Task directions →
Transcribe the data below verbatim from the line with "Si 7.487 2.041 4.765" to the line with "Si 10.208 15.652 4.763". Include both of those lines.

[Stored data]

Relaxed structures from a DFT study of Si (Fd-3m) with As on 0.463% of the Si sites (2.3×10²⁰ cm⁻³); periodic array of neutral dopants, at the undoped r2SCAN lattice

They can include metastable forms, forms that only their symmetry keeps from distorting, and reference structures, such as a clean host or a free molecule. Many lattices were held, and may come from another functional.

A doped cell (1 As and 215 Si atoms), relaxed in r2SCAN on the undoped crystal's lattice:
216
Lattice="16.333 0 0 0 16.333 0 0 0 16.333" pbc="T T T"
Si 0.672 0.664 0.689
Si 6.134 0.697 0.689
Si 11.569 0.681 0.681
Si 3.419 3.412 0.689
Si 8.851 3.406 0.684
Si 14.289 3.403 0.68
Si 0.681 6.127 0.68
Si 6.128 6.129 0.684
Si 11.569 6.125 0.681
Si 3.403 8.847 0.681
Si 8.848 8.847 0.681
Si 14.291 8.847 0.681
Si 0.677 11.565 0.684
Si 6.125 11.567 0.68
Si 11.569 11.569 0.681
Si 3.387 14.283 0.689
Si 8.849 14.292 0.68
Si 14.288 14.288 0.684
Si 10.21 2.041 2.042
Si 15.651 2.047 2.043
Si 2.037 4.765 2.043
Si 7.487 4.765 2.042
Si 12.929 4.764 2.042
Si 4.764 7.487 2.042
Si 10.208 7.486 2.042
Si 15.652 7.487 2.042
Si 2.042 10.207 2.042
Si 7.487 10.207 2.042
Si 12.93 10.208 2.042
Si 4.769 12.929 2.043
Si 10.209 12.93 2.042
Si 15.652 12.93 2.042
Si 7.487 15.648 2.043
Si 12.929 15.653 2.042
Si 4.764 2.042 2.052
Si 2.041 15.652 2.052
Si 3.403 0.681 3.41
Si 8.847 0.682 3.403
Si 14.291 0.679 3.403
Si 0.681 3.403 3.405
Si 6.128 3.406 3.407
Si 11.569 3.403 3.403
Si 3.404 6.125 3.403
Si 8.848 6.126 3.404
Si 14.292 6.125 3.403
Si 0.68 8.847 3.403
Si 6.125 8.847 3.403
Si 11.569 8.847 3.403
Si 3.401 11.569 3.403
Si 8.847 11.569 3.403
Si 14.291 11.568 3.404
Si 0.677 14.288 3.407
Si 6.125 14.292 3.405
Si 11.569 14.291 3.403
Si 2.041 2.043 4.767
Si 7.487 2.041 4.765
Si 12.931 2.042 4.763
Si 4.764 4.764 4.765
Si 10.208 4.764 4.764
Si 15.652 4.764 4.765
Si 2.041 7.486 4.763
Si 7.486 7.486 4.764
Si 12.93 7.486 4.764
Si 4.764 10.208 4.763
Si 10.208 10.208 4.764
Si 15.652 10.208 4.764
Si 2.042 12.93 4.765
Si 7.487 12.93 4.765
Si 12.93 12.93 4.764
Si 4.765 15.651 4.767
Si 10.208 15.652 4.763
Si 15.652 15.653 4.765
Si 0.68 0.681 6.125
Si 6.126 0.681 6.125
Si 11.569 0.681 6.125
Si 3.403 3.404 6.125
Si 8.848 3.403 6.125
Si 14.291 3.403 6.125
Si 0.68 6.125 6.125
Si 6.125 6.125 6.125
Si 11.569 6.125 6.125
Si 3.403 8.847 6.125
Si 8.847 8.847 6.125
Si 14.291 8.847 6.125
Si 0.68 11.569 6.125
Si 6.125 11.569 6.125
Si 11.569 11.569 6.125
Si 3.403 14.291 6.125
Si 8.848 14.291 6.125
Si 14.291 14.291 6.125
Si 4.765 2.043 7.483
Si 10.208 2.042 7.486
Si 15.652 2.041 7.485
Si 2.042 4.764 7.485
Si 7.487 4.764 7.485
Si 12.93 4.764 7.486
Si 4.764 7.486 7.486
Si 10.208 7.486 7.486
Si 15.652 7.486 7.486
Si 2.041 10.208 7.486
Si 7.486 10.208 7.486
Si 12.93 10.208 7.486
Si 4.764 12.93 7.485
Si 10.208 12.93 7.486
Si 15.652 12.93 7.485
Si 2.041 15.651 7.483
Si 7.487 15.653 7.485
Si 12.931 15.652 7.486
Si 3.403 0.681 8.84
Si 8.847 0.679 8.847
Si 14.291 0.682 8.847
Si 0.677 3.406 8.843
Si 6.125 3.403 8.845
Si 11.569 3.403 8.846
Si 3.401 6.125 8.847
Si 8.847 6.125 8.847
Si 14.291 6.126 8.846
Si 0.68 8.847 8.846
Si 6.125 8.847 8.846
Si 11.569 8.847 8.847
Si 3.404 11.569 8.847
Si 8.848 11.568 8.846
Si 14.292 11.569 8.847
Si 0.681 14.292 8.845
Si 6.128 14.288 8.843
Si 11.569 14.291 8.846
Si 2.041 2.042 10.197
Si 7.487 2.047 10.207
Si 12.929 2.041 10.207
Si 4.769 4.765 10.207
Si 10.209 4.764 10.207
Si 15.652 4.765 10.207
Si 2.042 7.487 10.207
Si 7.487 7.487 10.207
Si 12.93 7.486 10.208
Si 4.764 10.207 10.207
Si 10.208 10.208 10.208
Si 15.652 10.207 10.207
Si 2.037 12.929 10.207
Si 7.487 12.93 10.207
Si 12.929 12.93 10.207
Si 15.651 15.648 10.207
Si 4.764 15.652 10.197
Si 10.21 15.653 10.207
Si 0.672 0.697 11.56
Si 6.134 0.664 11.56
Si 11.569 0.681 11.568
Si 3.387 3.412 11.56
Si 8.849 3.403 11.569
Si 14.288 3.406 11.566
Si 0.677 6.129 11.566
Si 6.125 6.127 11.569
Si 11.569 6.125 11.569
Si 3.403 8.847 11.568
Si 8.848 8.847 11.569
Si 14.291 8.847 11.569
Si 0.681 11.567 11.569
Si 6.128 11.565 11.566
Si 11.569 11.569 11.569
Si 3.419 14.283 11.56
Si 8.851 14.288 11.566
Si 14.289 14.292 11.569
Si 10.211 2.043 12.929
Si 15.642 2.042 12.93
Si 4.803 2.081 12.891
Si 2.041 4.775 12.93
Si 7.487 4.765 12.925
Si 12.929 4.764 12.931
Si 4.765 7.489 12.929
Si 10.208 7.486 12.93
Si 15.652 7.487 12.931
Si 2.041 10.205 12.929
Si 7.487 10.207 12.931
Si 12.931 10.208 12.93
Si 4.764 12.92 12.93
Si 10.21 12.93 12.931
Si 15.651 12.929 12.925
Si 2.002 15.613 12.891
Si 7.497 15.652 12.93
Si 12.927 15.651 12.929
As 3.403 0.681 14.291
Si 8.854 0.681 14.291
Si 14.284 0.681 14.291
Si 0.672 3.412 14.275
Si 6.134 3.412 14.308
Si 11.569 3.404 14.291
Si 3.403 6.132 14.291
Si 8.847 6.125 14.293
Si 14.291 6.125 14.29
Si 0.68 8.847 14.291
Si 6.126 8.847 14.291
Si 11.569 8.847 14.291
Si 3.403 11.562 14.291
Si 8.847 11.569 14.29
Si 14.291 11.569 14.293
Si 0.672 14.283 14.308
Si 6.134 14.283 14.275
Si 11.569 14.291 14.291
Si 7.497 2.042 15.653
Si 12.927 2.043 15.654
Si 2.002 2.081 15.692
Si 4.764 4.775 15.653
Si 10.21 4.764 15.652
Si 15.651 4.765 15.657
Si 2.041 7.489 15.654
Si 7.487 7.487 15.652
Si 12.931 7.486 15.653
Si 4.765 10.205 15.654
Si 10.208 10.208 15.653
Si 15.652 10.207 15.652
Si 2.041 12.92 15.653
Si 7.487 12.929 15.657
Si 12.929 12.93 15.652
Si 4.803 15.613 15.692
Si 10.211 15.651 15.654
Si 15.642 15.652 15.653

Response to the task →
Si 7.487 2.041 4.765
Si 12.931 2.042 4.763
Si 4.764 4.764 4.765
Si 10.208 4.764 4.764
Si 15.652 4.764 4.765
Si 2.041 7.486 4.763
Si 7.486 7.486 4.764
Si 12.93 7.486 4.764
Si 4.764 10.208 4.763
Si 10.208 10.208 4.764
Si 15.652 10.208 4.764
Si 2.042 12.93 4.765
Si 7.487 12.93 4.765
Si 12.93 12.93 4.764
Si 4.765 15.651 4.767
Si 10.208 15.652 4.763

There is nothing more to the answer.